Don't despair that we are so often out of sync with each other. Love is a moving target, but the most successful of us in love have got something on Cupid. Even couples who are happily married, committed, and happy in their relationships disagree, fight, and lose their cool. The difference is that these same folks have also learned how to make an art out of repairs.

One easy way is to say I'm sorry without defensiveness: "I'm sorry I made you feel unimportant by leaving our text thread hanging and not responding to you for several hours. I know how much that bothers you." Another method is to remind your significant other how you feel without attacking them by saying something like: "I felt disappointed when you came home from work so late and missed our special show. I love watching that together!"

Notice how each of these repairs makes the room for noticing what hurt and was out of sync but also gives the opportunity and invitation for connecting again. Even better, the meta-message in these statements says, "I really love being close to you, and I want to make this better."

4. Be Romantic With a Capital "R" and Fall in Love With the World

We sometimes get so caught up in the love in our relationships that we forget to fall in love with the world around us and allow ourselves to be continually reenchanted. This is what the Romantic poets saw, and what mental health experts are now seeing in research about the power of awe and wonder.
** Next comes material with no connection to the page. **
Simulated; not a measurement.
{"formula": "Si0.933Tc0.067C", "space_group": "F-43m", "property": "random alloy", "of": {"alloy": "Si1-xTcxC", "x": 0.067}, "method": {"name": "r²SCAN on a special quasirandom cell of 60 atoms, at 0 K and without the entropy of mixing; the gap is HSE06's without spin–orbit coupling, from that cell's highest filled level to its lowest empty one", "program": "The DFT code, and icet 4.0 for the arrangement", "known_error": "In our one test on a magnet of a 4d or 5d metal HSE06's gap was about 2 eV wider than the measured one, and in 44 magnetic insulators of 3d metals it missed by 0.7 eV on average."}, "notes": ["The gap is that of one small arrangement, whose outermost levels may lie on a few atoms, so it can differ in a larger cell.", "In our tests two codes' mixing energies differed by up to 1.3 meV per atom, which here would be 0.04 eV in the interaction parameter.", "The cell's spins were started in the ferromagnetic order that was found for TcC. No other start was tried, so a lower state may exist, and a real alloy's spins may be disordered. The mixing energy is taken from each end member's own lowest state, which for SiC has no moments.", "HSE06 can hold up the moments of an open d shell, and open a false gap in a compound that is really a metal, or make a real gap far too wide.", "r²SCAN can choose the wrong magnetic order for an end member, or give one to a crystal that really has none.", "The cell holds only 2 Tc atoms, so it is a rough stand-in for a random alloy.", "The distances are means over each shared site's 4 nearest atoms.", "Technetium has no stable isotope, so this crystal is radioactive."], "structure": {"cell": {"a": 4.381}, "sites": [[{"Si": 0.933, "Tc": 0.067}, "4a", 0, 0, 0], ["C", "4c", 0.25, 0.25, 0.25]], "relaxed_in": "r²SCAN", "starting_structure": "one between the relaxed SiC and TcC, both begun in the structure of SiC, which is a measured one from the Crystallography Open Database"}, "values": {"band_gap_eV": 0.73, "mixing_energy_meV_per_atom": 74.5, "interaction_parameter_eV_per_shared_site": 2.393, "formation_energy_eV_per_atom": -0.176, "net_spin_moment_μB_per_atom": 0.03, "mean_sizes_of_spin_moments_in_atomic_spheres_μB": {"Tc": 0.62}, "density_g_per_cm3": 3.53, "volume_Å3_per_atom": 10.51, "volume_above_vegards_law_percent": 0.6, "mean_nearest_neighbour_distances_Å": {"Si–C": 1.89, "Tc–C": 2.02}}, "ground_state": {"method": "r²SCAN", "program": "dft", "energy_above_hull_meV_per_atom": 121}, "notes_on_the_results": {"notes": ["Among measured and predicted phases the hull is of SiC (P6_3mc), Tc4Si7 (Cm) and C, and lies 47 meV per atom below the end members in this structure, from which the mixing energy is taken.", "The structure is the supercell's average, in SiC's symmetry, and the atoms lie up to 0.22 Å from its sites. A learned potential took the relaxation's first steps, and DFT finished it.", "The formation energy is relative to diamond Si, hcp Tc and graphite."]}, "run_times": {"this_property": ["r²SCAN single point, 2 runs (2 atoms): 6 s (12×12×12 k-mesh) and 9 s (432 k-points, spin-polarised) on 4 vCPUs (Intel Xeon).", "r²SCAN relaxation (2 atoms, 432 k-points, 4 steps): 5 s on 4 vCPUs (Intel Xeon).", "r²SCAN single point with band energies, 4 runs (2 atoms, 432 k-points): from 3 s (bands at 4 k-points) to 6 s (bands at 23 k-points) on 4 vCPUs (Intel Xeon), summing to 19 s.", "The learned potential PET-MAD, first guess at the structure, which DFT may not use (2 atoms): 10 s on 4 vCPUs (AMD EPYC).", "r²SCAN single point, 13 runs: from 3 s (2 atoms, 13×13×13 k-mesh, light settings) to 10 s (4 atoms, 1,372 k-points, spin-polarised, light settings) on 4 vCPUs, summing to 75 s.", "r²SCAN single point, 2 runs (spin-polarised): 9 s (8 atoms, 1,024 k-points, light settings) and 12 min (60 atoms, 378 k-points) on 16 vCPUs (Intel Xeon).", "r²SCAN relaxation, 6 runs: from 5 s (2 atoms, 11×11×11 k-mesh, spin-polarised, 2 steps) to 31 s (4 atoms, 768 k-points, spin-polarised, 5 steps) on 4 vCPUs, summing to 85 s.", "r²SCAN relaxation, 5 runs: from 10 s (8 atoms, 512 k-points, 5 steps) to 3.9 min (60 atoms, 80 k-points, spin-polarised, 5 steps) on 16 vCPUs (Intel Xeon), summing to 5.1 min.", "r²SCAN single point with band energies, 2 runs (2 atoms, 20×20×20 k-mesh, spin-polarised): 15 s (bands at 22 k-points) and 30 s (bands at 256 k-points) on 4 vCPUs (Intel Xeon).", "r²SCAN single point with band energies, 2 runs (60 atoms, 378 k-points, spin-polarised): 11 min (bands at 7 k-points) and 12 min (bands at 156 k-points) on 16 vCPUs (Intel Xeon).", "The learned potential PET-OMat, relaxations of the shaken end members, with the choice of their supercell (60 atoms): 57 s on 4 vCPUs (Intel Xeon).", "icet and the learned potential PET-OMat, search for a special quasirandom structure, and its relaxation to start DFT from (60 atoms): 16 s on 4 vCPUs (Intel Xeon).", "r²SCAN relaxation, unconverged (60 atoms, 80 k-points, spin-polarised, 6 steps): 9.7 min on 16 vCPUs (Intel Xeon).", "HSE06 single point with band energies (60 atoms, 18 k-points, bands at 5 k-points, spin-polarised): 4.7 min on 32 vCPUs (Intel Xeon).", "HSE06 single point, with its SCF unconverged (60 atoms, 18 k-points, spin-polarised): 3.9 min on 32 vCPUs (Intel Xeon).", "HSE06 single point (60 atoms, 18 k-points, spin-polarised): 11 min on 32 vCPUs (Intel Xeon).", "Together these used 24 vCPU-hours.", "Its runs, timed or not, include those on its pure end members."]}}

Savor the sunset coming down on the ocean, enjoy the wind rustling the trees in your own backyard, and notice the way the light hits the buildings just so in the cityscape. Better yet, share these moments with the one you love, and you will have it all.

For this Valentine's and beyond, regularly fall in love with yourself, your partner, and the world, and you just might find that Valentine's isn't just one day of the year. Instead, life will become a series of romantic moments that take your breath away.